If a line of the material holds the string "which", please copy it.

*** Opening of DATA FOR THIS EXERCISE ***

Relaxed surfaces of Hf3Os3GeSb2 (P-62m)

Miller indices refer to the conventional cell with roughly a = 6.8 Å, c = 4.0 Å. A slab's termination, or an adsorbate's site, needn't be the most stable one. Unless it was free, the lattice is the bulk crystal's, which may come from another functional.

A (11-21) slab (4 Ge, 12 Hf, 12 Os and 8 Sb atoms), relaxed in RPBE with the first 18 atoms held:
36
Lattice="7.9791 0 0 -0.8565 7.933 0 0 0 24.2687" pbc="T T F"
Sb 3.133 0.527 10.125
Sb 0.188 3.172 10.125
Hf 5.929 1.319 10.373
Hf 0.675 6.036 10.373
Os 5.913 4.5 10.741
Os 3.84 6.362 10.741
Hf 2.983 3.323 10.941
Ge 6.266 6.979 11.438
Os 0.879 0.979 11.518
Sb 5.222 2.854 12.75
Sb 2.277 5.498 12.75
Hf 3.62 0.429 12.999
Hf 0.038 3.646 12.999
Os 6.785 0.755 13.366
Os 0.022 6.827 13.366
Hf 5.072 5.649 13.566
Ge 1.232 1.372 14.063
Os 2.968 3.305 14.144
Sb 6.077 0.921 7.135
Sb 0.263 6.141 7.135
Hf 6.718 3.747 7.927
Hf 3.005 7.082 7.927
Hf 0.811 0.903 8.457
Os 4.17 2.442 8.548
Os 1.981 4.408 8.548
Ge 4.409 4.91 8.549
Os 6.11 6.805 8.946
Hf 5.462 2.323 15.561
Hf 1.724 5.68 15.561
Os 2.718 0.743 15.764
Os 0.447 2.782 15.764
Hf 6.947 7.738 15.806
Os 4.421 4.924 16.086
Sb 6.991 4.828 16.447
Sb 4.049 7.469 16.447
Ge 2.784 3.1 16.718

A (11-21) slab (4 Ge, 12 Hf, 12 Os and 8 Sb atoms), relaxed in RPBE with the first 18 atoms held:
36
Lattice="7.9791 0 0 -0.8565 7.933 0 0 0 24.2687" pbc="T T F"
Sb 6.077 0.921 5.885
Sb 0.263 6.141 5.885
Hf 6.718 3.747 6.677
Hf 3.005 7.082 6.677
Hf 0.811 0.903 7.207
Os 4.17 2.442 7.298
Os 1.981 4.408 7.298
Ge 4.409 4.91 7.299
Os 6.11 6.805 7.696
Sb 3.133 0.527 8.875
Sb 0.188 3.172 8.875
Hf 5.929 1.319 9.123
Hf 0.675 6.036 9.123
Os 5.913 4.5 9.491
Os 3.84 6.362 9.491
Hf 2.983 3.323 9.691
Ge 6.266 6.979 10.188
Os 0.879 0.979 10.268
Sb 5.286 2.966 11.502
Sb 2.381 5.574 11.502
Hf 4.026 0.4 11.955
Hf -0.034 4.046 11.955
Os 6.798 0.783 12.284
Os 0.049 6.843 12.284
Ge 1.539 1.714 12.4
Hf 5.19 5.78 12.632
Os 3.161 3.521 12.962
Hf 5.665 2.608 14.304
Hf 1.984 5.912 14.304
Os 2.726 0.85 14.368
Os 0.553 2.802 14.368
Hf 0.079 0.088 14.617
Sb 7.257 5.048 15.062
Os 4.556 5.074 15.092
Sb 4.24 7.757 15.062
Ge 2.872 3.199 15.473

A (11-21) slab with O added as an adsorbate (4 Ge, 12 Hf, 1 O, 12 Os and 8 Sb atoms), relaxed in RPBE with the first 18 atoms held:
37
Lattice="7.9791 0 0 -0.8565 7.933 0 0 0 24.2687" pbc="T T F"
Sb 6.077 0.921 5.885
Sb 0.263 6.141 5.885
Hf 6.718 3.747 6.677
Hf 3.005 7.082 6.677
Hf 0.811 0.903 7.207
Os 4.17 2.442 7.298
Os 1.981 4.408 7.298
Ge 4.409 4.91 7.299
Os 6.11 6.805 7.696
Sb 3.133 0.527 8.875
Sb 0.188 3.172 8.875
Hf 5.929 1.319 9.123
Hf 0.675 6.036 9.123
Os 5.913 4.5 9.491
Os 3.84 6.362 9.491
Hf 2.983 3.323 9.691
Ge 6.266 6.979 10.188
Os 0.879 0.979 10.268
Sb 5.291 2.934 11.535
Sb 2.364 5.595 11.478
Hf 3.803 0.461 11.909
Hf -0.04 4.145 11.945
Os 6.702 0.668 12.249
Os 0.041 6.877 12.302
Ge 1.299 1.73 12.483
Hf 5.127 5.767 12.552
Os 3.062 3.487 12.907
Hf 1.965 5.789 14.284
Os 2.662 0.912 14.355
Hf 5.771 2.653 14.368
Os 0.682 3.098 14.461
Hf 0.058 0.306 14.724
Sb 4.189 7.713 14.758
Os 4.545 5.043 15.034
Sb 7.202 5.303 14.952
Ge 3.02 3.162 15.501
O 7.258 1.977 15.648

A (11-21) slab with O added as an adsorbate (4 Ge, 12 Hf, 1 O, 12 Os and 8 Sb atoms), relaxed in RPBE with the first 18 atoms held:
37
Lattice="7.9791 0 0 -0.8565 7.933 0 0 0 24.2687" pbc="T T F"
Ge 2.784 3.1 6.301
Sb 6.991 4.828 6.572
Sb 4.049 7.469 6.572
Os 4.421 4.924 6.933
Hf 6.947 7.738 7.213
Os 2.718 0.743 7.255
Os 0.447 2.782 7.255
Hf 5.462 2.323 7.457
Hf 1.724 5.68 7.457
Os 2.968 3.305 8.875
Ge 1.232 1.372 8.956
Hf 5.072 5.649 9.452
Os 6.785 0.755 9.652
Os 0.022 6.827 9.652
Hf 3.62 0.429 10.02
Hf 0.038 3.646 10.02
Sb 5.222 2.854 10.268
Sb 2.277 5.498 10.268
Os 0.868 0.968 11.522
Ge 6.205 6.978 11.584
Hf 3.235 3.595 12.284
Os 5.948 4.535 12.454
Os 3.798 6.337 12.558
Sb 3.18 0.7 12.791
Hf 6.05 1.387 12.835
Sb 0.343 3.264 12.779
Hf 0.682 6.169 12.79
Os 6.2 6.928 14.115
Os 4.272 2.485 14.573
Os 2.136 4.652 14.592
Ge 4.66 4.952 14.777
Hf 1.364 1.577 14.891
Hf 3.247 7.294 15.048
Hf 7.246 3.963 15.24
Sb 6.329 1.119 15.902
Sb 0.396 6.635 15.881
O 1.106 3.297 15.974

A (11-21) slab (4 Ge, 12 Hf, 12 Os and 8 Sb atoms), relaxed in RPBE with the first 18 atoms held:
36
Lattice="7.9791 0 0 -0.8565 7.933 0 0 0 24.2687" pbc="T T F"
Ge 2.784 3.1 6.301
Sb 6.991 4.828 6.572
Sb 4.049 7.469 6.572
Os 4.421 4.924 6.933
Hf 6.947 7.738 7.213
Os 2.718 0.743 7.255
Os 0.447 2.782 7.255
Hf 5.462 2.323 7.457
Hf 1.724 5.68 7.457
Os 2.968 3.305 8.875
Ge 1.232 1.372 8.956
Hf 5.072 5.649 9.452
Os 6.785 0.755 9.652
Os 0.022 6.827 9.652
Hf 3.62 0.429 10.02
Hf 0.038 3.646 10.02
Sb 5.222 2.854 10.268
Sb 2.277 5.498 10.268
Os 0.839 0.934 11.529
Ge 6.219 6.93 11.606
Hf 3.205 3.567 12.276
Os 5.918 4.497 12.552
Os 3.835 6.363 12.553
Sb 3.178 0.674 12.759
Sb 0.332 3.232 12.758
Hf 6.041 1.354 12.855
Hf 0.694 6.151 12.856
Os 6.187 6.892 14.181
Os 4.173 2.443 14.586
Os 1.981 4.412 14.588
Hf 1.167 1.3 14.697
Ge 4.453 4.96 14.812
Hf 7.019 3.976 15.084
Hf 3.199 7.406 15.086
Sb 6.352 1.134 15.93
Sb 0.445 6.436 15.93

*** Close of DATA FOR THIS EXERCISE ***
*** Opening of DATA FOR THIS EXERCISE ***

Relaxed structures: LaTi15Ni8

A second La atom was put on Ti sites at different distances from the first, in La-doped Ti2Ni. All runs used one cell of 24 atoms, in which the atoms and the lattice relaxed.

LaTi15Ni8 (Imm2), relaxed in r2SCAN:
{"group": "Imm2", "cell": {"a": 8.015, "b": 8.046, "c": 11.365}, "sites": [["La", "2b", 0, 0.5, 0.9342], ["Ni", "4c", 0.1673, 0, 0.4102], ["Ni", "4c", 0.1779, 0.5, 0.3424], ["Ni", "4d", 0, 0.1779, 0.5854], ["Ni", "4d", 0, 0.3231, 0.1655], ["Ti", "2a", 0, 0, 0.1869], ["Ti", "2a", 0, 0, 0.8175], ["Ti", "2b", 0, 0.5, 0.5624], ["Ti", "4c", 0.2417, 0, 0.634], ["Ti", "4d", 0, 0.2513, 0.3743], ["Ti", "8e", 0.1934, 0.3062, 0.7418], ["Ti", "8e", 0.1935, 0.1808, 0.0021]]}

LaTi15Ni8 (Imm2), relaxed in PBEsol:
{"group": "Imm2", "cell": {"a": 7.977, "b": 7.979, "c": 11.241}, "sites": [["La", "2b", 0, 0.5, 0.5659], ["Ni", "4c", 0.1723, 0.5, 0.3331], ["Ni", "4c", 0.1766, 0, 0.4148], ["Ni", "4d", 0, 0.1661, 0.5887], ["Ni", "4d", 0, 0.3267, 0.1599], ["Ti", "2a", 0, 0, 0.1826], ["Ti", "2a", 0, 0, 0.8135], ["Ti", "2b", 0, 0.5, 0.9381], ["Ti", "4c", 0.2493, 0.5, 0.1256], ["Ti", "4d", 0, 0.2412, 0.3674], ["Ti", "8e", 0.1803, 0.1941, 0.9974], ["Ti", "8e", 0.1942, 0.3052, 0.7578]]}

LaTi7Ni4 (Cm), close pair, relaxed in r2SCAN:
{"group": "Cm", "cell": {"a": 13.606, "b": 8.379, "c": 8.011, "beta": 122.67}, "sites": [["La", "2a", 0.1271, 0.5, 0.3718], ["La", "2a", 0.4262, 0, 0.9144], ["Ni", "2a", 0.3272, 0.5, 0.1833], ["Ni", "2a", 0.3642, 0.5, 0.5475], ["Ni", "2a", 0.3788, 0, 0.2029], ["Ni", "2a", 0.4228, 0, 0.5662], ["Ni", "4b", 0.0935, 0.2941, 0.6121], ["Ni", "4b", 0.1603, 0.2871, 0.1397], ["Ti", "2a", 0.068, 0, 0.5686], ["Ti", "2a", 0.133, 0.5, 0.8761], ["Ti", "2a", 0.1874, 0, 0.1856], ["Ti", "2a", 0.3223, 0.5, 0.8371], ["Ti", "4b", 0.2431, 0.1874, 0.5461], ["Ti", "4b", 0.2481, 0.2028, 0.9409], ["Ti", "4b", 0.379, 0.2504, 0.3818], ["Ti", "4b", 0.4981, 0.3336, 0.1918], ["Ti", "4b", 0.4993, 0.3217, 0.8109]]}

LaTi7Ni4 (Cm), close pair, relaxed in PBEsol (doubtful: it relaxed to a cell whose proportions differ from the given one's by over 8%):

*** Close of DATA FOR THIS EXERCISE ***
*** Opening of DATA FOR THIS EXERCISE ***

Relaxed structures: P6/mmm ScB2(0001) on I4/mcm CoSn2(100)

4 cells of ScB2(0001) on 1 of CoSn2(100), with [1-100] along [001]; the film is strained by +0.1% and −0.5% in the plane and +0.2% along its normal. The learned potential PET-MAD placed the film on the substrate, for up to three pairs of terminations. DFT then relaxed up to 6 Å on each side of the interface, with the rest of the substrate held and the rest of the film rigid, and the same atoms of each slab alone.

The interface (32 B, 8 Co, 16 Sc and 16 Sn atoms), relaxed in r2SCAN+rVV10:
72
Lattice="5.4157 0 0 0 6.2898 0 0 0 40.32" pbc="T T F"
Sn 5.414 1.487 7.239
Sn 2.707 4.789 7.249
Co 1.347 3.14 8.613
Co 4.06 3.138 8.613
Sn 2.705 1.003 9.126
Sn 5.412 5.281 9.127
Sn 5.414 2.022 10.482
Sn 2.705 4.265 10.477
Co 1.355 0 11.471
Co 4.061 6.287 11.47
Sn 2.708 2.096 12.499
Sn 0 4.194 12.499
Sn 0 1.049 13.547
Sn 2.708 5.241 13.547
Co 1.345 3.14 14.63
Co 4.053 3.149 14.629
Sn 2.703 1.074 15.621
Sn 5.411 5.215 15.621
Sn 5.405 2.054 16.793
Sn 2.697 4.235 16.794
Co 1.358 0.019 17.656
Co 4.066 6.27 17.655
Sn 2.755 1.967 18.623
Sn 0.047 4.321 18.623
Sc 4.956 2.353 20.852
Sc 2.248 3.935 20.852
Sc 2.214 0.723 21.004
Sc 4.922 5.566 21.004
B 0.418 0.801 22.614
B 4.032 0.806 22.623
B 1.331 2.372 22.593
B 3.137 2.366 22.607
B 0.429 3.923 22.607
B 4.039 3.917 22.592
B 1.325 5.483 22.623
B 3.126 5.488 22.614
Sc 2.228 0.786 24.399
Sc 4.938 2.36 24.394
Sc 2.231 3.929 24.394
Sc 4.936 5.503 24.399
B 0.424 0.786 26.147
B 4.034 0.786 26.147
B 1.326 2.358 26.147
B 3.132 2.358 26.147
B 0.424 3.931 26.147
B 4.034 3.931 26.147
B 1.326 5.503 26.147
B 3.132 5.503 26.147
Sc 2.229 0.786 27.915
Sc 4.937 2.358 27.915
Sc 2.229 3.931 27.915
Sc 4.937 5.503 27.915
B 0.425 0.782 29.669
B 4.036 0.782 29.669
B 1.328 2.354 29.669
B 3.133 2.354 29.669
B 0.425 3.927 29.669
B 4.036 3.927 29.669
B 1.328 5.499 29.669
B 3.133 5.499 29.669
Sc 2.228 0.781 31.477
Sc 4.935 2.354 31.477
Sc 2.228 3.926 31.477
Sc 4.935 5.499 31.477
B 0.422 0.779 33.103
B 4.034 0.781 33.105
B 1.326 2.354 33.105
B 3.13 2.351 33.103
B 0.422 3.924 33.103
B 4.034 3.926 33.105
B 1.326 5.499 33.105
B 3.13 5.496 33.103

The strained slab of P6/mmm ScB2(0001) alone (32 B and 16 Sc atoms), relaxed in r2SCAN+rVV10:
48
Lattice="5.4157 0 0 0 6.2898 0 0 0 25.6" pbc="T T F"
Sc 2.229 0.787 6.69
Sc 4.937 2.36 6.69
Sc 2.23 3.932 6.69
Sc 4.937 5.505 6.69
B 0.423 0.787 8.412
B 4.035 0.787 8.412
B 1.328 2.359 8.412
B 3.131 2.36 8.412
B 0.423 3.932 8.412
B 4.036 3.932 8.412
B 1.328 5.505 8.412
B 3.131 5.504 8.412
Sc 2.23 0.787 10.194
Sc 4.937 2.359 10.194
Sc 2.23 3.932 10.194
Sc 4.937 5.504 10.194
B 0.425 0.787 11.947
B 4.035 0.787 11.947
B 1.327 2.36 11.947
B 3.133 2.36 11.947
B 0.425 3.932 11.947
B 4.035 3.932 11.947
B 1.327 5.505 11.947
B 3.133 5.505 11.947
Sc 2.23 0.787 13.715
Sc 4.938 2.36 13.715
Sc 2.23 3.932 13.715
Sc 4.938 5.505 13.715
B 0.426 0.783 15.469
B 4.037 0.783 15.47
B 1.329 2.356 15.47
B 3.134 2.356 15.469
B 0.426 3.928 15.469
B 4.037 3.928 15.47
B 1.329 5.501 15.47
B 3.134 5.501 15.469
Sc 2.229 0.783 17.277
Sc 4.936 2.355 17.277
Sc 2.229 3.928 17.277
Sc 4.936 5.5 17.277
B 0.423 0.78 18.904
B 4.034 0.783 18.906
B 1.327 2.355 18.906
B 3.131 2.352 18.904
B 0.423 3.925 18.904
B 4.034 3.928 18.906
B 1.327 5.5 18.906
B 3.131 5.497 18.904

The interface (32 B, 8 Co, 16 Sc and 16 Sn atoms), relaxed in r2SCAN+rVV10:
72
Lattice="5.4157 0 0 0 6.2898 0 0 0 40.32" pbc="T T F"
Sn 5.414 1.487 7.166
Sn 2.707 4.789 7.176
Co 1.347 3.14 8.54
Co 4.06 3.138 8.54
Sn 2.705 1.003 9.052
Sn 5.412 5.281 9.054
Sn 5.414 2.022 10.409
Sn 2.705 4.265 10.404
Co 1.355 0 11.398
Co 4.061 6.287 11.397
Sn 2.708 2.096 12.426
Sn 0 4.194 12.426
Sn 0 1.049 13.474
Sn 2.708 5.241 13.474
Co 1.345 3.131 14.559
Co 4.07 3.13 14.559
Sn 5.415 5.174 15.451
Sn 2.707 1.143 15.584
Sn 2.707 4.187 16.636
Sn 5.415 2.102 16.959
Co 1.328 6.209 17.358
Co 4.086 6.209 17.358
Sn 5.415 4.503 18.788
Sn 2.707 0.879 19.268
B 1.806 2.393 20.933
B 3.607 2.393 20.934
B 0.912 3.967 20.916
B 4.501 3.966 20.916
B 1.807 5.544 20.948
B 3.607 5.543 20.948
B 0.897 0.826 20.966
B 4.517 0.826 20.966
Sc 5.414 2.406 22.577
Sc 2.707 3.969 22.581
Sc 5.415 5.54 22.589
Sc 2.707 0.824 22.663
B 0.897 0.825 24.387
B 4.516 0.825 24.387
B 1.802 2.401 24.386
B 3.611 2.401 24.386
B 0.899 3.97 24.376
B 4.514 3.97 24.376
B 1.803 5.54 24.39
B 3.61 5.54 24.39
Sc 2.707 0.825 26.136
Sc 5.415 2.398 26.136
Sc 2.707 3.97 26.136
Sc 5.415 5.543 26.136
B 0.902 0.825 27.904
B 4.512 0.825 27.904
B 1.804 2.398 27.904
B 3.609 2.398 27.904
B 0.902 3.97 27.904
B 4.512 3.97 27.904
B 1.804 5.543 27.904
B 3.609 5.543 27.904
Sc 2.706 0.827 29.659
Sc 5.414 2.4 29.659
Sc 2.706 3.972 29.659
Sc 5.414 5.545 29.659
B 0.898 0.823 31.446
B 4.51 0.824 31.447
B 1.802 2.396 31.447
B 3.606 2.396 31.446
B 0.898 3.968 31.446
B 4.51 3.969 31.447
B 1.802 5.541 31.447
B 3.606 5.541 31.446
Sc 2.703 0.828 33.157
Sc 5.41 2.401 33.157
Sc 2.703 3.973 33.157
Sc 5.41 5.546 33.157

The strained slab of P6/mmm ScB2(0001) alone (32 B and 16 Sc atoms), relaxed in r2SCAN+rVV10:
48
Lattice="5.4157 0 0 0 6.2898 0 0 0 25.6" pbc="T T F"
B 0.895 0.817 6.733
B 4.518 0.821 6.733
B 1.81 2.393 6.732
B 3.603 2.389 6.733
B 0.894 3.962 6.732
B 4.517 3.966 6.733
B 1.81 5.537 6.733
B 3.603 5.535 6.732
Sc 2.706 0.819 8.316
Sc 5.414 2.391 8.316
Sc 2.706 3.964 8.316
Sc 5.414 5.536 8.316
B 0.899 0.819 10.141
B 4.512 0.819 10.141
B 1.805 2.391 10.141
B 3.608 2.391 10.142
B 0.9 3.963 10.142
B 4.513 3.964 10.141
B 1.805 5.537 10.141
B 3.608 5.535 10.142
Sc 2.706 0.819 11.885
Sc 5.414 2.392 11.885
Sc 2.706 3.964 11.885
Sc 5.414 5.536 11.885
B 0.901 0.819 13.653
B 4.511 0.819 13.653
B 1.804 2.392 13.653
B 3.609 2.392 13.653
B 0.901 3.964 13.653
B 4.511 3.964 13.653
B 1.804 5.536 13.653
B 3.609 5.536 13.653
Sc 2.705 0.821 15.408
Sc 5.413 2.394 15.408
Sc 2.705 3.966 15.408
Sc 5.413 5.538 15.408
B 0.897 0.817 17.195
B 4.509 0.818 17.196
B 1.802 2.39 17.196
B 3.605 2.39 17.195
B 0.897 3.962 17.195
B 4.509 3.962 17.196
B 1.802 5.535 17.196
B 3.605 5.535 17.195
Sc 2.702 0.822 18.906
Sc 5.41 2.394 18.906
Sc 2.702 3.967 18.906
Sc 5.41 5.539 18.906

*** Close of DATA FOR THIS EXERCISE ***

RESPONSE AREA →
Miller indices refer to the conventional cell with roughly a = 6.8 Å, c = 4.0 Å. A slab's termination, or an adsorbate's site, needn't be the most stable one. Unless it was free, the lattice is the bulk crystal's, which may come from another functional.
A second La atom was put on Ti sites at different distances from the first, in La-doped Ti2Ni. All runs used one cell of 24 atoms, in which the atoms and the lattice relaxed.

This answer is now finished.